The funeral director is the
person in charge on the day of the funeral and the one who will carry sole
responsibility for the correct performance of all other staff involved
with that particular funeral.
They may appear far too young (to be
a funeral director) but
they should be able to take full control when necessary.
The funeral director is personally
responsible for all details of the particular funeral that they are
conducting at that moment - and more than likely several others during
the same day!
They may hold a senior
position in their company such as manager or be in charge of stock
control or personnel.
They will be prepared to
step forward and take control of events as they unfold and all the staff
and mourners should be able to look with confidence to the funeral director for guidance
and leadership on the day.
They may be working on a 24
hour call-out rota and can be forgiven for appearing a little bleary
- eyed during the day - it is quite possible that they will have spent a
very disturbed night, answering telephone inquiries, responding to police
calls or preparing work schedules for the following day.

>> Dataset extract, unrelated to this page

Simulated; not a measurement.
{"material": "amorphous Ga₂O₃ on In₂AsP", "family": "amorphous insulators on silicon, germanium and other cubic channels", "design": {"channel": "In2AsP", "host": "Ga", "guest": null, "share": 0.3, "nitrogen": 0}, "what": "one periodic stack of amorphous Ga₂O₃ and In₂AsP(001), with two interfaces", "formula": "Ga70In48As20O117P20", "method": "A stack is periodic, with two abrupt interfaces on In₂AsP(001), and has no native oxide, interlayer, hydrogen or fixed charge. Both of the channel's faces end in In. The insulator has just enough extra anions to take the electrons of the faces' cut bonds. The channel is an unstrained, ordered cell of eight atoms, and not a random alloy. The insulator was melted and quenched between the faces by the learned potential PET-MAD, with every mass set to 25 u, under restraints that keep the channel whole, its back bonds free of anions, the anions apart and the film unpolarised. Then r²SCAN relaxed it for up to about eight steps at one k-point, with the channel's inner planes held, and lined up the two sides by the potentials at their atoms. The insulator's edges are medians over 6 cells of the glass alone, which PET-MAD quenched and r²SCAN relaxed. They are from PBE0 with 1/ε∞ of exact exchange, in one snapshot of PET-MAD's zero-point and 300 K vibrations. The channel's edges are HSE06's at r²SCAN's lattice, with the valence edge raised as spin–orbit coupling raises r²SCAN's. The code is our DFT code, but for the channel's lattice and spin–orbit shift and the glass's ε∞, which are VASP's.", "check_against_measurements": {"summary": "This method failed its check, against internal photoemission from one group on 12 channels and photoemission from seven groups on silicon. Between channels, a change in the insulator's conduction edge over the channel's valence edge was 0.68 eV off (root mean square), where 0.5 was allowed and predicting no change gives 0.70. A change of insulator was 0.69 eV off for electrons, against 0.64, and 0.87 for holes, against 0.92. Without silica, both were about twice as far off as predicting no change. Against internal photoemission, the conduction edges of insulators other than silica lay 0.5 eV too low on silicon, on average, and 0.5 eV too high on germanium. Barriers for holes were 0.7 eV too high on average, and Al₂O₃'s and HfO₂'s on silicon 0.9 to 2.3 eV too high. Nine of the alloy channels weren't compared, SiGe among them. The channel's gap, which the barrier for electrons subtracts, is unchecked, as are the density, the permittivity and the bonds.", "properties": {}}, "caveats": ["The potential feels no long-range field, and it sets where the ions near the interface end up, and so the interface's dipole. Melting eight pairs again in r²SCAN moved their mean barriers by up to 0.7 eV, and the standard errors leave that out.", "A stack has a gap if r²SCAN gives it over 0.3 eV at its one k-point. The others are averaged in, and the mean is unsound if they are the majority.", "By our own rule, a cell is partly crystallised if its cations' strongest Bragg peak is over half a perfect crystal's. Glassy ones have 0.15 to 0.4 of it, and some lie between.", "The hybrid's gaps of these glasses can miss those of real films by about 2 eV either way. Silica's is 9.9 eV against a measured 8.9 (Afanas'ev and Stesmans, 2000)."], "this_stack": {"electron_barrier_ev": 0.845, "hole_barrier_ev": 3.097, "r2scan_gap_at_one_k_point_ev": 1.196}, "mean_of_all_stacks": {"electron_barrier_ev": 0.741, "hole_barrier_ev": 3.202, "percent_with_a_gap": 100.0}, "partly_crystallised": false, "strongest_bragg_peak_of_the_cations": 0.146, "mean_atom_of_the_channel_faces": {"bonds_to_insulator_anions": 2.5, "bonds_to_insulator_cations": 0.312, "bonds_along_the_face": 0.0, "share_with_under_four_bonds": 0.0}, "largest_force_left_ev_angstrom": 0.09, "quench_ps": 14.4, "structure_from_learned_potential": {"lattice_angstrom": [[12.012, 0.0, 0.0], [0.0, 12.012, 0.0], [0.0, 0.0, 34.148]], "sites_fractional": [["In", 0.0073, 0.0061, 0.4529], ["In", 0.2436, 0.2518, 0.4324], ["In", 0.0401, 0.5374, 0.4342], ["In", 0.2234, 0.7963, 0.4457], ["In", 0.4856, 0.9819, 0.4345], ["In", 0.8234, 0.3159, 0.4459], ["In", 0.4866, 0.4917, 0.4358], ["In", 0.7537, 0.7676, 0.4329], ["P", 0.1325, 0.3865, 0.3917], ["As", 0.3792, 0.1269, 0.393], ["P", 0.1127, 0.895, 0.3938], ["As", 0.363, 0.6402, 0.4003], ["P", 0.6343, 0.3735, 0.3987], ["As", 0.8883, 0.1386, 0.4037], ["P", 0.6264, 0.8845, 0.3914], ["As", 0.8848, 0.6334, 0.3934], ["In", 0.0075, 0.253, 0.3519], ["In", 0.2462, 0.001, 0.3506], ["In", 0.0112, 0.7567, 0.3503], ["In", 0.2586, 0.5117, 0.3508], ["In", 0.5153, 0.257, 0.3521], ["In", 0.7548, 0.0142, 0.3532], ["In", 0.5019, 0.7457, 0.353], ["In", 0.7454, 0.5022, 0.3533], ["P", 0.125, 0.125, 0.3078], ["As", 0.375, 0.375, 0.3078], ["P", 0.125, 0.625, 0.3078], ["As", 0.375, 0.875, 0.3078], ["P", 0.625, 0.125, 0.3078], ["As", 0.875, 0.375, 0.3078], ["P", 0.625, 0.625, 0.3078], ["As", 0.875, 0.875, 0.3078], ["In", 0.004, 0.0, 0.2638], ["In", 0.246, 0.25, 0.2638], ["In", 0.004, 0.5, 0.2638], ["In", 0.246, 0.75, 0.2638], ["In", 0.504, 0.0, 0.2638], ["In", 0.746, 0.25, 0.2638], ["In", 0.504, 0.5, 0.2638], ["In", 0.746, 0.75, 0.2638], ["P", 0.125, 0.375, 0.2198], ["As", 0.375, 0.125, 0.2198], ["P", 0.125, 0.875, 0.2198], ["As", 0.375, 0.625, 0.2198], ["P", 0.625, 0.375, 0.2198], ["As", 0.875, 0.125, 0.2198], ["P", 0.625, 0.875, 0.2198], ["As", 0.875, 0.625, 0.2198], ["In", 0.004, 0.25, 0.1759], ["In", 0.246, 0.0, 0.1759], ["In", 0.004, 0.75, 0.1759], ["In", 0.246, 0.5, 0.1759], ["In", 0.504, 0.25, 0.1759], ["In", 0.746, 0.0, 0.1759], ["In", 0.504, 0.75, 0.1759], ["In", 0.746, 0.5, 0.1759], ["P", 0.125, 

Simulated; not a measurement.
{"formula": "C16H16F3NO4", "space_group": "P-1", "property": "relaxed structure and formation energy", "method": {"name": "r²SCAN+rVV10", "program": "dft", "known_error": "On molecular and organic crystals with hydrogen in our tests, none with a Hubbard U, it put 14 formation energies 0.1 eV per atom below their measured enthalpies, and made volumes 5% too small, on average. Its competing phases and elements may have used any of our builds. Put on one zero, their energies agreed within 0.13 meV per atom in nine of ten, but about one magnetic run in fifty ended in another state."}, "notes": ["The hull is built from a list of measured and predicted phases of these elements, in the same method. Most of those were relaxed by a learned potential and then loosely by DFT, which in a few left the potential's cell as it was.", "The formation energy leaves out zero-point energy, which matters with so much hydrogen.", "The cohesive energy is relative to free atoms, and not to free molecules.", "An organic compound can lie far above the hull and still keep, since its bonds change only over high barriers.", "The groups are judged by their atoms' distances, and leave out bonds to metals.", "A label such as C1 counts that element's sites, in the structure's order.", "The formation energy is relative to graphite, H₂ molecules, O₂ molecules, N₂ molecules and F₂ molecules.", "Our list of phases has no other structure of this formula, so none was compared.", "In a crystal of molecules, the gap in r²SCAN+rVV10 was typically 35 to 45% narrower than by G₀W₀ in our tests."], "structure": {"cell": {"a": 6.755, "b": 10.13, "c": 11.044, "alpha": 104.46, "beta": 102.8, "gamma": 94.52}, "sites": [["C", "2i", 0.0601, 0.2007, 0.1736], ["C", "2i", 0.0858, 0.8077, 0.9536], ["C", "2i", 0.2029, 0.3273, 0.2608], ["C", "2i", 0.2158, 0.4567, 0.2153], ["C", "2i", 0.2104, 0.988, 0.6179], ["C", "2i", 0.2279, 0.3768, 0.4021], ["C", "2i", 0.2413, 0.3113, 0.4985], ["C", "2i", 0.2397, 0.5204, 0.432], ["C", "2i", 0.2427, 0.7068, 0.318], ["C", "2i", 0.2659, 0.3913, 0.626], ["C", "2i", 0.2618, 0.5996, 0.5565], ["C", "2i", 0.2747, 0.534, 0.6547], ["C", "2i", 0.2847, 0.2051, 0.1855], ["C", "2i", 0.2947, 0.3944, 0.846], ["C", "2i", 0.3411, 0.0293, 0.7547], ["C", "2i", 0.3868, 0.1041, 0.2458], ["H", "2i", -0.0012, 0.1362, 0.2254], ["H", "2i", 0.1032, 0.8945, 0.5994], ["H", "2i", 0.1138, 0.7531, 0.3472], ["H", "2i", 0.1207, 0.0702, 0.6043], ["H", "2i", 0.1553, 0.4397, 0.8545], ["H", "2i", 0.2369, 0.2009, 0.4786], ["H", "2i", 0.2381, 0.709, 0.2195], ["H", "2i", 0.2496, 0.0568, 0.8246], ["H", "2i", 0.2693, 0.7104, 0.5788], ["H", "2i", 0.2914, 0.5952, 0.7527], ["H", "2i", 0.3108, 0.3196, 0.9016], ["H", "2i", 0.3035, 0.9717, 0.5478], ["H", "2i", 0.341, 0.2272, 0.1069], ["H", "2i", 0.3864, 0.7652, 0.3827], ["H", "2i", 0.4286, 0.474, 0.8834], ["H", "2i", 0.4608, 0.1148, 0.7705], ["O", "2i", 0.2152, 0.463, 0.1065], ["O", "2i", 0.2818, 0.3195, 0.7158], ["O", "2i", 0.3161, 0.043, 0.3116], ["O", "2i", 0.438, 0.9155, 0.7884], ["N", "2i", 0.2281, 0.5647, 0.3206], ["F", "2i", 0.0053, 0.198, 0.9514], ["F", "2i", 0.2089, 0.931, 0.994], ["F", "2i", 0.2108, 0.7107, 0.9465]], "relaxed_in": "r²SCAN+rVV10", "before_relaxation": {"source": "a measured one from the Crystallography Open Database", "space_group": "P-1", "cell": {"a": 6.901, "b": 10.396, "c": 11.162, "alpha": 104.99, "beta": 102.97, "gamma": 93.47}, "sites": [["C", "2i", 0.061, 0.2, 0.1736], ["C", "2i", 0.0825, 0.8075, 0.9501], ["C", "2i", 0.2034, 0.3236, 0.2599], ["C", "2i", 0.2194, 0.4483, 0.2144], ["C", "2i", 0.2204, 0.9834, 0.615], ["C", "2i", 0.2264, 0.3723, 0.4003], ["C", "2i", 0.2346, 0.3098, 0.495], ["C", "2i", 0.2406, 0.5133, 0.4302], ["C", "2i", 0.2463, 0.6931, 0.3157], ["C", "2i", 0.2585, 0.3891, 0.6213], ["C", "2i", 0.2628, 0.5913, 0.5534], ["C", "2i", 0.2723, 0.5275, 0.6503], ["C", "2i", 0.2814, 0.2005, 0.1852], ["C", "2i", 0.2901, 0.392, 0.8402], ["C", "2i", 0.347, 0.0268, 0.7505], ["C", "2i", 0.3811, 0.103, 0.2463], ["H", "2i", 0.0089, 0.1438, 0.2227], ["H", "2i", 0.126, 0.9043, 0.6033], ["H", "2i", 0.1388, 0.7364, 0.3482], ["H", "2i", 0.1457, 0.0566, 0.5975], ["H", "2i", 0.1738, 0.4406, 0.847], ["H", "2i", 0.2242, 0.2147, 0.4757], ["H", "2i", 0.234, 0.6966, 0.2274], ["H", "2i", 0.2615, 0.06, 0.8094], ["H", "2i", 0.2714, 0.6863, 0.5724], ["H", "2i", 0.2882, 0.5794, 0.7363], ["H", "2i", 0.2987, 0.33, 0.8935], ["H", "2i", 0.3069, 0.9613, 0.5558], ["H", "2i", 0.3269, 0.2119, 0.1092], ["H", "2i", 0.3765, 0.7403, 0.3695], ["H", "2i", 0.4124, 0.4563, 0.8696], ["H", "2i", 0.4502, 0.1016, 0.76], ["O", "2i", 0.2229, 0.4527, 0.1077], ["O", "2i", 0.2685, 0.318, 0.7097], ["O", "2i", 0.3122, 0.0447, 0.3109], ["O", "2i", 0.4449, 0.9165, 0.7858], ["N", "2i", 0.2309, 0.5549, 0.3187], ["F", "2i", 0.0027, 0.1982, 0.9547], ["F", "2i", 0.2023, 0.9248, 0.9909], ["F", "2i", 0.2045, 0.7114, 0.9415]]}}, "values": {"formation_energy_eV_per_atom": -0.403, "energy_above_hull_meV_per_atom": 260, "cohesive_energy_eV_per_atom": 4.89, "band_gap_eV": 2.8, "gap_is_direct": false, "least_direct_gap_eV": 2.81, "density_g_per_cm3": 1.61, "volume_Å3_per_atom": 8.83, "magnetic_order": "none", "covalent_groups_of_non_metals_per_formula_unit": {"C16H16F3NO4": 1}, "dimensions_of_bonding": 0, "is_polar": false, "nearest_neighbours_Å": {"C–H": 1.08, "C–O": 1.21, "C–F": 1.34, "C–N": 1.37, "C–C": 1.38}, "neighbours": {"C1 and C13": "1 H at 1.08 Å and 3 C at 1.49 to 1.53 Å", "C2": "3 F (2 at 1.34 and 1 at 1.36 Å) and 1 C at 1.50 Å", "C3": "4 C at 1.48 to 1.53 Å", "C4": "1 O at 1.22 Å, 1 N at 1.37 Å and 1 C at 1.52 Å", "C5": "3 H at 1.09 Å and 1 C at 1.51 Å", "C6": "3 C (1 at 1.38, 1 at 1.40 and 1 at 1.48 Å)", "C7, C11 and C12": "1 H at 1.08 Å and 2 C at 1.38 to 1.40 Å (C–C–C 119 to 120°)", "C8": "2 C at 1.38 and 1.40 Å and 1 N at 1.40 Å", "C9": "3 H at 1.09 Å and 1 N at 1.44 Å", "C10": "1 O at 1.36 Å and 2 C at 1.39 and 1.40 Å", "C14": "3 H at 1.09 Å and 1 O at 1.43 Å", "C15": "2 H at 1.09 Å (109° apart), 1 O at 1.46 Å and 1 C at 1.51 Å (O–C–C 112°)", "C16": "2 O at 1.21 and 1.34 Å (125° apart) and 1 C at 1.49 Å", "H1, H2, H3, H4, H5, H6, H7, H8, H9, H10, H11, H12, H13, H14, H15 and H16": "1 C at 1.08 to 1.09 Å", "O1 and O3": "1 C at 1.21 to 1.22 Å", "O2 and O4": "2 C at 1.34 to 1.46 Å (116 to 118° apart)", "N": "3 C (1 at 1.37, 1 at 1.40 and 1 at 1.44 Å)", "F1, F2 and F3": "1 C at 1.34 to 1.36 Å"}, "lowest_mixture_of_other_formulas": [{"formula": "C", "share_of_atoms": 0.388}, {"formula": "H2O", "space_group": "R-3", "share_of_atoms": 0.225, "formation_energy_eV_per_atom": -1.067, "structure_is_from": "the Materials Project"}, {"formula": "NH4HF2", "space_group": "Pmna", "share_of_atoms": 0.2, "formation_energy_eV_per_atom": -1.183, "structure_is_from": "the Materials Project"}, {"formula": "(H3O)F", "space_group": "Pnma", "share_of_atoms": 0.125, "formation_energy_eV_per_atom": -1.363, "structure_is_from": "the Materials Project"}, {"formula": "CH4", "space_group": "I-43m", "share_of_atoms": 0.062, "formation_energy_eV_per_atom": -0.258, "structure_is_from": "the Materials Project"}], "energy_above_that_mixture_meV_per_atom": 260}, "measured": ["Measured at 100 K: a = 6.901 Å, b = 10.396 Å, c = 11.162 Å, α = 104.99°, β = 102.97° and γ = 93.47° (Li et al., The Journal of organic chemistry, 2014; COD 4029105). The relaxed volume is 5.5% smaller. In the measured cell, the relaxed fractional coordinates put every atom but H within 0.15 Å of its measured place, and every H within 0.26 Å. A measured place of H is often rough, above all where it was found with X-rays, which hardly see H and put it too near the atom that it is bonded to."], "notes_on_the_results": {"notes": ["DFT reaches this structure both by itself and after a learned potential has taken the relaxation's first steps. No distortion of lower symmetry was looked for, except any that an order of spins or orbitals brings, so the crystal may be unstable against one.", "Its volume ends 6% smaller than in the measured structure from which it began. The calculation leaves out thermal and zero-point expansion.", "The strongest bonds, judged by their lengths, form separate C₁₆H₁₆O₄NF₃ groups, and the shortest contact between those is H–H at 2.24 Å. Between atoms other than H it is C–F at 2.83 Å.", "No moments survive from a start with parallel spins.", "The band gap is indirect, from a point near k = (0.17, 0.25, −0.04) to the zone-boundary point k = (0, 0, 0.5). The least direct gap lies at Γ. Here k is in the reciprocal axes of the conventional cell."]}, "run_times": {"relaxation_and_ground_state": ["The learned potential PET-MAD, first guess at the structure, which DFT may not use (80 atoms): 76 s on 4 vCPUs (AMD EPYC).", "r²SCAN+rVV10 single point, 2 runs (80 atoms, spin-polarised): 17 s (18 k-points) and 21 s (16 k-points) on 16 vCPUs.", "r²SCAN+rVV10 relaxation, 4 runs (80 atoms): from 10 s (16 k-points, 2 steps) to 41 s (18 k-points, 14 steps) on 16 vCPUs (AMD EPYC), summing to 1.7 min.", "r²SCAN+rVV10 single point with band energies, 2 runs (80 atoms, 16 k-points): 15 s (bands at 31 k-points) and 22 s (bands at 78 k-points) on 16 vCPUs (AMD EPYC).", "Together these used 53 vCPU-minutes."]}}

They will be available for
day and evening visits to clients, often as well as having to complete
other duties, when and if they can find the time.
In many companies the
funeral director will also be striving to obtain full qualification - usually
in any "spare" time.
It is to this person that
you must first turn in the event of any complaint - even if they did not
make the funeral arrangement with you or your family, they will be
held responsible for correct completion of all instructions relating to
the funeral on the day.
The modern funeral director
is often subjected to a lot of pressure in the work place; sales targets
to achieve, staff and vehicle presentation, correct handling and loading
of floral tributes, proper identification of the deceased, accurate
completion of paperwork to mention a few points. And, above all,
the clients to be dealt with.
There is an enormous
satisfaction to be gained from doing this job "right" and
perhaps it is this one thing that keeps the funeral director dressed in black.
Employment in the larger UK
companies is most often gained by starting either as a driver/bearer or
trainee funeral director and working up.
Two good places to begin, by
application to the National Association of
Funeral Directors, (NAFD) asking for the address of the local area secretary.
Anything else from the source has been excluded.